- WHAT THE EXERCISE ASKS: List the five points that the message about making vmadump run faster gives after the words "Currently it looks like the following things are true".

- PASSAGE TO READ:
=-=-=
From: Grant T. <gt...@sw...> - 2002-06-04 20:58:39
|
> On Thu, Mar 07, 2002 at 07:20:28PM -0500, Grant Taylor wrote: >> Anyway, it's a little frentic here now, but after things settle down >> I'll put together a clean patch for mips. Well, I haven't gotten to the clean patch point yet (I still have nasty hacks in syscall entry to make it work) but now we're at the performance tuning stage... I'm trying to make vmadump run faster. Currently it looks like the following things are true: - Freezing is faster than thawing by around a factor of 2. - Having the dumping kernel connected directly to the undumping kernel* pipelines the whole process and makes thawing the only wall time spent. So that's a 33% speedup. - Having four CPUs migrate processes to four other CPUs all in parallel pipelines that; so that's a 4X speedup. - Removing seemingly uneeded icache flushes for non-executable pages in load_map makes no difference, time-wise, on my platform. This is a little surprising given 250MB of cache flushing that went away, but so be it. - The network is not the bottleneck. My cluster will TCP within itself at nearly a gigabit, and the dumps go at maybe 10MB/s. This leaves me wondering why thawing is so much more expensive than freezing. It's curious that writing the arriving dump to a file in tmpfs is way faster than thawing. My assumption is that the extra time is sunk in the allocation of pages through mmap; this is the main difference between the various paths. Is each read of a page's data triggering a page fault, or are the pages allocated at mmap time? Is there something I can do to speed this up? I don't suppose there would be a way to map the pages directly from a dump file and have a sort of execute-in-place semantic between the file and new process? I'm statistically unlikely to touch pages right away in the process, so some of this work seems unnecessary. * This was a PITA to make work right. Does bproc do this? We found that merely closing the TCP socket on the transmitting end would cause a premature connection reset on the receiving end and thus hose the thaw. No variation on lingering or cloexec or even sleeping worked reliably. In the end I make the sender wait in a loop for the TCP_INFO ioctl to return a TCP state of TCP_CLOSE. No way should this be necessary; something is horribly amiss in my kernel, I think. -- Grant Taylor http://www.picante.com/~gtaylor/ Starent Networks http://www.starentnetworks.com/ |
=-=-=
- MATERIAL SHOWN:
Ba<sub>2</sub>SrZn<sub>2</sub> (P-3m1, No. 164) was studied in r2SCAN+D4, where its D(E) averaged from about 0.2 eV below to about 0.2 eV above E<sub>F</sub> equals 1.081 states/eV per atom.
Within MS-B86bl, NiAs-type SnCu (P63/mmc) is found to have a D(E) averaged from about 0.2 eV below to about 0.2 eV above E<sub>F</sub> of 0.324 states/eV per atom and an average Fermi velocity of 11.71 10⁵ m/s.
WRu3 (I4/mmm) was studied in r2SCAN, where its D(E) averaged from about 0.2 eV below to about 0.2 eV above E<sub>F</sub> equals 0.804 states/eV per atom, its average Fermi velocity equals 5.146 10⁵ m/s, its Drude ħω_p (rms average over x, y and z) equals 6.907 eV, its free-carrier plasma energy in the ab plane equals 6.802 eV, its ħω_p,c equals 7.111 eV and its direction-averaged ρλ equals 6.274 10⁻¹⁶ Ω m².
Ga<sub>3</sub>NAs<sub>2</sub> (P3m1, No. 156) was studied in PBEsol, where its D(E) averaged from about 0.2 eV below to about 0.2 eV above E<sub>F</sub> equals 0.098 states/eV per atom, its Drude ħω_p (rms average over x, y and z) equals 1.646 eV, its free-carrier plasma energy in the ab plane equals 1.823 eV, its ħω_p,c equals 1.219 eV, its direction-averaged ρλ equals 83.34 10⁻¹⁶ Ω m² and its basal-plane resistivity scaling figure of merit (ρ<sub>0λ</sub>) equals 69.94 10⁻¹⁶ Ω m².
Within vdW-DF-cx, BaSrCaFeS6 (F-43m) is found to have a D(E) averaged from about 0.2 eV below to about 0.2 eV above E<sub>F</sub> of 0.774 states/eV per atom, a spin polarization P close to the Fermi level of -43.98 % and a largest local magnetic moment (spin contribution) of 1.966 μ_B.
Ir<sub>3</sub>ZnGa<sub>2</sub> (P4/mmm, No. 123) was studied in r2SCAN+SOC, where its D(E) averaged from about 0.2 eV below to about 0.2 eV above E<sub>F</sub> equals 0.176 states/eV per atom.
Y<sub>3</sub>ZrO (Pm-3m, No. 221) was studied in PBEsol, where its D(E) averaged from about 0.2 eV below to about 0.2 eV above E<sub>F</sub> equals 1.132 states/eV per atom, its polycrystalline shear modulus in the Voigt-Reuss-Hill approximation equals 38.78 GPa, its E<sub>Hill</sub> equals 100.3 GPa, its C<sub>11</sub> equals 109.2 GPa, its C<sub>12</sub> equals 66.92 GPa and its C<sub>44</sub> equals 58.19 GPa.
Within PBEsol, Zr<sub>8</sub>Pd (I4/mmm, No. 139) (at the lattice parameters of Ta<sub>8</sub>Pd) is found to have a D(E) averaged from about 0.2 eV below to about 0.2 eV above E<sub>F</sub> of 1.268 states/eV per atom.
LaScP<sub>2</sub> (R-3m, No. 166) was studied in LAK, where its D(E) averaged from about 0.2 eV below to about 0.2 eV above E<sub>F</sub> equals 0.054 states/eV per atom.
Within HSE06, ZrAgGa2 (P4/mmm) is found to have a D(E) averaged from about 0.2 eV below to about 0.2 eV above E<sub>F</sub> of 0.279 states/eV per atom and an average Fermi velocity of 7.775 10⁵ m/s.
Within PBEsol, Sn<sub>4</sub>CdS<sub>3</sub>Se<sub>2</sub> (I4mm, No. 107) (at the lattice parameters of Pb<sub>4</sub>CdS<sub>3</sub>Se<sub>2</sub>) is found to have a D(E) averaged from about 0.2 eV below to about 0.2 eV above E<sub>F</sub> of 0.042 states/eV per atom.
ordered ScAl<sub>0.5</sub>In<sub>0.5</sub> (Fm-3m, No. 225) was studied in r2SCAN, where its D(E) averaged from about 0.2 eV below to about 0.2 eV above E<sub>F</sub> equals 0.464 states/eV per atom and its average Fermi velocity equals 2.913 10⁵ m/s.
Within r2SCAN, CuSiAsSe (R3m, No. 160) (at the lattice parameters of CuSiAsS) is found to have a D(E) averaged from about 0.2 eV below to about 0.2 eV above E<sub>F</sub> of 0.069 states/eV per atom.
Within r2SCAN+SOC, TaRu2 (P63/mmc) is found to have a D(E) averaged from about 0.2 eV below to about 0.2 eV above E<sub>F</sub> of 0.888 states/eV per atom.
ordered Mg<sub>0.5</sub>Cd<sub>1.5</sub>Pd (P6/mmm, No. 191) (at the lattice parameters of MgPd<sub>2</sub>Zn<sub>3</sub>) was studied in r2SCAN, where its D(E) averaged from about 0.2 eV below to about 0.2 eV above E<sub>F</sub> equals 0.313 states/eV per atom.
BaAgZnGa<sub>2</sub> (I-4m2, No. 119) was studied in rMS-RPBEl, where its D(E) averaged from about 0.2 eV below to about 0.2 eV above E<sub>F</sub> equals 0.542 states/eV per atom.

scalar-relativistic ωB97M-V run on two-atom system of uncharged Ar and Hf in free space, lowest potential curve found, separated-atom asymptote set to zero (remark: not checked against measurements) finished: interaction energy (0.7 Å apart) = 565.6 eV, interaction energy (0.8 Å apart) = 348.2 eV, interaction energy (0.9 Å apart) = 218.6 eV
HSE06 on r2SCAN geometries run on In-Zn-O in the amorphous phase (In:Zn at. ratio 2:1), In atom (bonded to 6 O; 3.04 Å from the defect) at interstitial H (charge +1; as a hydroxyl; nearest metals Zn at 2.3 Å, In at 2.6 Å, In at 2.7 Å, In at 2.8 Å and In at 2.8 Å) (remark: such values missed their lab check, which had only other elements; a learned potential made the glass) finished: quadrupole coupling C_Q of ¹¹⁵In = -190 MHz
PBEsol on r2SCAN geometries run on gallium interstitial in amorphous Ta36Si14N50, largest-void insertion with ionic relaxation, mean of the per-site values (remark: the same calculation in r2SCAN missed its lab check; a learned potential made the glass; the glass settled further at some sites; single hops understate the barrier to diffusion) finished: barrier of the easiest single hop = 1.50 eV, solution energy at the easiest hop's saddle (against bulk Ga) = 2.02 eV
r2SCAN + T-matrix and Boltzmann transport run on diamond cubic Si (space group Fd-3m), Co on Si's site, neutral, 1 unpaired electron, 1e20 defects/cm³ (remark: this method missed its lab check; leaves out scattering by the defect's spin or reorientation; rough, as its electronic state depends on the k-points) finished: lattice thermal conductivity at 300 K (free paths limited by boundaries to 20 nm) = 12.2 W/(m K), lattice thermal conductivity at 300 K (free paths limited by boundaries to 100 nm) = 21.6 W/(m K), lattice thermal conductivity at 300 K (free paths limited by boundaries to 1000 nm) = 28.9 W/(m K)
DFT-r2SCAN run on B2 Ti1 (space group P6/mmm), Ni in solid solution, chemical potentials bounded by the elemental phases or spontaneous vacancy formation, competing compounds not considered (remark: this method missed its lab check; may not be converged with the cell's size; this route is in doubt) finished: equilibrium activation energy of diffusion by Ti vacancies, from its most stable site (Ti-rich) = 13.33 eV, equilibrium activation energy of diffusion by Ti vacancies, from its most stable site (B-rich) = 6.49 eV
DFT-r2SCAN run on wurtzite AlN:La with 8.33% cation substitution and La columns running along the c axis, Al44La4N48 cell at its equilibrium lattice parameters finished: static permittivity perpendicular to c (at fixed strain) = 9.60, static permittivity along c (at fixed strain) = 10.33
ωB97M-V/SMD//B3LYP-D4 run on the aqueous cleavage of the Si-H bond of SiH-H on an edge of a ten-atom cage cut from silicon and capped with H, as on a (100) face (a cluster model of silicon) by HF2⁻, 3 further explicit waters, etchant at 1 mol/L, associative path (remark: this method missed its lab check; a structure keeps a stray imaginary mode; the vibrations don't confirm a saddle; B3LYP-D4 and ωB97M-V disagree, so the saddle may be misplaced) finished: gas-phase electronic part of the Gibbs energy barrier at 25 °C = -16.7 kJ/mol, continuum solvation part of the Gibbs energy barrier at 25 °C = 62.6 kJ/mol, zero-point part of the Gibbs energy barrier at 25 °C = 2.6 kJ/mol, thermal enthalpy part of the Gibbs energy barrier at 25 °C = 6.8 kJ/mol, entropic (-TΔS) part of the Gibbs energy barrier at 25 °C = 40.9 kJ/mol
HSE06 on r2SCAN geometries run on 4H polytype of SiC (P6₃mc) with bismuth substituted for 6.25% of its silicon atoms (3.0×10²¹ dopants per cm³), ordered neutral k-site dopants, 4 C neighbors, undoped-host lattice (r2SCAN), site sym. 3m, w/o SOC (remark: this method missed its lab check; another form is close in energy, and other methods may prefer it) finished: optical effective mass along c (undoped host with as many electrons in rigid bands) = 1.37 m_e, optical effective mass perpendicular to c (undoped host with as many electrons in rigid bands) = 0.377 m_e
C3H4N4O in P21/c, no. 14 was studied in r²SCAN+rVV10, where its principal component of the electric field gradient at the oxygen site equals -12.6 ×10²¹ V/m², its O-site field-gradient asymmetry parameter equals 0.70, its O quadrupolar coupling constant CQ (absolute value) equals 7.77 MHz and its highest O NQR frequency equals 2.16 MHz.
Within r2SCAN, scheelite gadolinium vanadate is found to have a principal component of the electric field gradient at the gadolinium site of -7.85 ×10²¹ V/m², a Gd-site field-gradient asymmetry parameter of 0.00, a Gd quadrupolar coupling constant CQ (absolute value) of 241 MHz, a highest Gd NQR frequency of 120 MHz, a principal component of the electric field gradient at the vanadium site of 4.63 ×10²¹ V/m² and a V-site field-gradient asymmetry parameter of 0.00.
Within r2SCAN, Ge2Ir2Mg in P4/nmm, no. 129 is found to have a principal component of the electric field gradient at the magnesium site of 0.23 ×10²¹ V/m², a Mg-site field-gradient asymmetry parameter of 0.00, a Mg quadrupolar coupling constant CQ (absolute value) of 1.08 MHz and a highest Mg NQR frequency of 0.325 MHz.
BrClORu in Imm2, no. 44 was studied in r²SCAN+rVV10, where its principal component of the electric field gradient at the chlorine site equals -19.1 ×10²¹ V/m², its Cl-site field-gradient asymmetry parameter equals 0.39, its Cl quadrupolar coupling constant CQ (absolute value) equals 37.7 MHz and its highest Cl NQR frequency equals 19.3 MHz.
Al9BaSr2 in R-3m, no. 166 was studied in r2SCAN, where its principal component of the electric field gradient at the barium site equals 5.36 ×10²¹ V/m², its Ba-site field-gradient asymmetry parameter equals 0.00, its Ba quadrupolar coupling constant CQ (absolute value) equals 30.6 MHz, its highest Ba NQR frequency equals 15.3 MHz, its principal component of the electric field gradient at the strontium site equals 0.57 ×10²¹ V/m² and its Sr-site field-gradient asymmetry parameter equals 0.00.
CaY4In5 in P4/mmm was studied in r2SCAN, where its principal component of the electric field gradient at the calcium site equals -0.42 ×10²¹ V/m², its Ca-site field-gradient asymmetry parameter equals 0.00, its Ca quadrupolar coupling constant CQ (absolute value) equals 0.412 MHz and its highest Ca NQR frequency equals 0.088 MHz.
Within r2SCAN, monoclinic rhenium dioxide in P21/c, no. 14 is found to have a principal component of the electric field gradient at the rhenium site of 7.28 ×10²¹ V/m², a Re-site field-gradient asymmetry parameter of 0.17, a Re quadrupolar coupling constant CQ (absolute value) of 342 MHz and a highest Re NQR frequency of 102 MHz.
ScCoIrSi2 in I-4m2 was studied in r2SCAN, where its principal component of the electric field gradient at the scandium site equals -1.36 ×10²¹ V/m², its Sc-site field-gradient asymmetry parameter equals 0.00, its Sc quadrupolar coupling constant CQ (absolute value) equals 7.24 MHz, its highest Sc NQR frequency equals 1.55 MHz, its principal component of the electric field gradient at the cobalt site equals -2.12 ×10²¹ V/m² and its Co-site field-gradient asymmetry parameter equals 0.00.
Within r2SCAN, RhZnZr in Cmcm, no. 63 is found to have a principal component of the electric field gradient at the zirconium site of 5.20 ×10²¹ V/m², a Zr-site field-gradient asymmetry parameter of 0.28, a Zr quadrupolar coupling constant CQ (absolute value) of 22.1 MHz, a highest Zr NQR frequency of 6.54 MHz, a principal component of the electric field gradient at the rhodium site of 1.24 ×10²¹ V/m² and a Rh-site field-gradient asymmetry parameter of 0.69.
Ni4O8Zn in R-3m, no. 166 was studied in r²SCAN+U, where its principal component of the electric field gradient at the zinc site equals -3.92 ×10²¹ V/m², its Zn-site field-gradient asymmetry parameter equals 0.01, its Zn quadrupolar coupling constant CQ (absolute value) equals 11.6 MHz and its highest Zn NQR frequency equals 3.47 MHz.
CaLa4Se5 in I4/m, no. 87 was studied in r²SCAN+rVV10, where its principal component of the electric field gradient at the calcium site equals 0.74 ×10²¹ V/m², its Ca-site field-gradient asymmetry parameter equals 0.00, its Ca quadrupolar coupling constant CQ (absolute value) equals 0.734 MHz, its highest Ca NQR frequency equals 0.157 MHz, its principal component of the electric field gradient at the lanthanum site equals 1.13 ×10²¹ V/m² and its La-site field-gradient asymmetry parameter equals 0.40.
Within r²SCAN+U+rVV10, Cl6CuFe2 in Cc, no. 9 is found to have a principal component of the electric field gradient at the copper site of -11.4 ×10²¹ V/m², a Cu-site field-gradient asymmetry parameter of 0.20, a Cu quadrupolar coupling constant CQ (absolute value) of 60.4 MHz and a highest Cu NQR frequency of 30.4 MHz.
BRh2Zn2 in P4/mbm, no. 127 was studied in r2SCAN, where its principal component of the electric field gradient at the rhodium site equals 10.8 ×10²¹ V/m², its Rh-site field-gradient asymmetry parameter equals 0.38, its principal component of the electric field gradient at the zinc site equals -7.39 ×10²¹ V/m², its Zn-site field-gradient asymmetry parameter equals 0.95, its Zn quadrupolar coupling constant CQ (absolute value) equals 21.8 MHz and its highest Zn NQR frequency equals 5.81 MHz.
Within r²SCAN+U, AgCl5PuRb in C2/c, no. 15 is found to have a principal component of the electric field gradient at the rubidium site of 4.08 ×10²¹ V/m², a Rb-site field-gradient asymmetry parameter of 0.46, a Rb quadrupolar coupling constant CQ (absolute value) of 13.2 MHz, a highest Rb NQR frequency of 6.82 MHz, a principal component of the electric field gradient at the silver site of 3.24 ×10²¹ V/m² and an Ag-site field-gradient asymmetry parameter of 0.89.
BaO9V4 in P2/c, no. 13 was studied in r²SCAN+U, where its principal component of the electric field gradient at the barium site equals -7.52 ×10²¹ V/m², its Ba-site field-gradient asymmetry parameter equals 0.36, its Ba quadrupolar coupling constant CQ (absolute value) equals 42.9 MHz and its highest Ba NQR frequency equals 21.9 MHz.
Na2LaCeSe4 in P2/m was studied in r²SCAN+rVV10, where its principal component of the electric field gradient at the lanthanum site equals 3.47 ×10²¹ V/m², its La-site field-gradient asymmetry parameter equals 0.09, its La quadrupolar coupling constant CQ (absolute value) equals 17.3 MHz and its highest La NQR frequency equals 3.70 MHz.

As measured, Ti2Ca3O7 (Cmc21) has a formation enthalpy of -3999.1 kJ/mol (298 K). With hybrid DFT (HSE06), we obtain for layered perovskite Ti2Ca3O7 a heat of formation of -3.23 eV per atom. Experimentally, Ce3S4 (I-43d) has a density of 5.675 g/cm³ (Th3P4 type) and a cohesive energy of 987.7 kcal/mol. Calculations on Ce3S4 (space group No. 220) with DFT (r2SCAN) yield a ρ of 5.57 g cm⁻³, a decomposition energy (negative if stable) of -2 meV per atom, an E_coh of 5.79 eV per atom and a DOS at the Fermi level of 0.93 per eV per atom. With HSE06, of the electrons alone, at long wavelengths, we obtain for Hf3GeO8 (space group No. 121) a birefringence of 0.065 and a real part of the refractive index of 2.067. Calculations on HfCr2 (space group P63/mmc) with DFT (r2SCAN) yield a rigidity modulus of 57 GPa and a Young's modulus (Y) of 147 GPa. Calculations on SbTe2Se6 (space group No. 162) with r2SCAN+rVV10, for the best-conducting or the mean polarisation yield an interband onset energy (interband ε₂ = 1, best-conducting or average polarisation) of 0.34 eV. Calculations on Mg2Hg2TeSe3 (space group C2) with HSEsol yield a calculated smallest direct gap of 1.50 eV, a calculated electronic band gap Eg with SOC included of 1.36 eV, a ρ of 5.93 g cm⁻³ and a decomposition energy (negative if stable) of 73 meV per atom. As measured, La3S4 (I-43d) has a formation enthalpy of -401 kcal/mol (298 K). With DFT (r2SCAN), we obtain for La3S4 (space group No. 220) a heat of formation of -2.47 eV per atom. With r2SCAN+rVV10, we obtain for HgAg5Ba2 (space group No. 63) a rigidity modulus of 17 GPa and a Young's modulus (Y) of 46 GPa. With DFT (r2SCAN), we obtain for Ga2RuY (space group No. 62) a net spin moment of 0.00 μB/atom. With DFT (r2SCAN), we obtain for CdCu2SiSeS3 (space group No. 31) a rigidity modulus of 29 GPa and a Young's modulus (Y) of 78 GPa. Calculations on Sc5Se5S (space group No. 12) with DFT (r2SCAN) yield an atomic volume of 21.3 Å³/atom. With r2SCAN+rVV10, we obtain for NbAs (space group No. 109) (remark: only rough, in a semimetal) an Ep,mid/Ep,max of the three principal plasma energies of 1. With optB86b-vdW, we obtain for Y3N2 (space group No. 166) a heat of formation of -1.51 eV per atom. With phonons alone in r2SCAN, at 300 K, we obtain for Al2ZrSi (space group No. 119) an electron λ_mfp (300 K, r2SCAN, any SOC correction applied) of 12.6 nm and a resistivity due to electron-phonon scattering at 300 K of 33.66 μΩ cm. Calculations on AlVO3 (space group R-3) (temperature: 300, mass of: V, mass: 27.0) with Boltzmann equation in the hybrid HSE06, with V's mass set to 27 (remark: without scattering by spins) yield a κL along b at 300 K (BTE, HSE06, one element's mass modified) of 25.25 W/m-K and a lattice thermal conductivity along the c axis at 300 K (BTE, HSE06) with the atomic mass of one element altered of 25.89 W/m-K. Calculations on Cd2MgO3 (space group No. 36) (temperature: 300) with hybrid DFT (HSE06) yield a lattice thermal conductivity along the c axis at 300 K (BTE, HSE06) of 13.22 W/m-K. With DFT (r2SCAN), we obtain for Mg2BaO3 (space group No. 36) a ρ of 4.29 g cm⁻³ and an E_coh of 5.14 eV per atom. With r2SCAN+rVV10, we obtain for Cd7MgSe8 (space group No. 216) a rigidity modulus of 15 GPa and a Young's modulus (Y) of 40 GPa. With phonons alone in r2SCAN, at 300 K, we obtain for Al7ZnSr2 (space group No. 115) an electron λ_mfp (300 K, r2SCAN, any SOC correction applied) of 14.0 nm and a resistivity due to electron-phonon scattering at 300 K of 18.33 μΩ cm. Calculations on Sc2GeTe4 (space group No. 166) with DFT (r2SCAN) yield a net spin moment of 0.00 μB/atom. Calculations on Mn3AgCl8 (space group No. 12) with hybrid DFT (HSE06) yield a calculated band-gap energy of 0.26 eV. With hybrid DFT (HSE06), we obtain for BeZn2MgO4 (space group No. 31) a calculated band-gap energy of 4.11 eV. Calculations on Zr3Y5N8 (space group No. 166) with DFT (r2SCAN) yield a line resistivity at 8 nm linewidth and 300 K (square cross-section, r2SCAN with any spin-orbit coupling correction) of 34.0 μΩ cm, a r2SCAN Drude scattering time τ of electrons at 300 K, including any SOC correction of 10.5 fs, a ρph(77 K) from Ziman's formula (r2SCAN, with any SOC correction) of 0.88 μΩ cm, a plasma frequency (r2SCAN, with any SOC correction) of 5.56 eV, a phonon-limited (1/ρ)(dρ/dT) at T = 300 K of 0.469 % per K and a resistivity along the most resistive direction divided by that along the least resistive (r²SCAN, any spin-orbit correction included) of 1.02. With r2SCANh, we obtain for GaInO2 (space group No. 166) a net spin moment of 0.00 μB/atom.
=-=-=
- PROBLEM SOLUTION:
The message gives these five points:
- Freezing is faster than thawing by around a factor of 2.
- Having the dumping kernel connected directly to the undumping kernel pipelines the whole process and makes thawing the only wall time spent, which is a 33% speedup.
- Having four CPUs migrate processes to four other CPUs all in parallel pipelines that, which is a 4X speedup.
- Removing seemingly unneeded icache flushes for non-executable pages in load_map makes no difference, time-wise, on the writer's platform, which is a little surprising given the 250MB of cache flushing that went away.
- The network is not the bottleneck, as the cluster will TCP within itself at nearly a gigabit and the dumps go at maybe 10MB/s.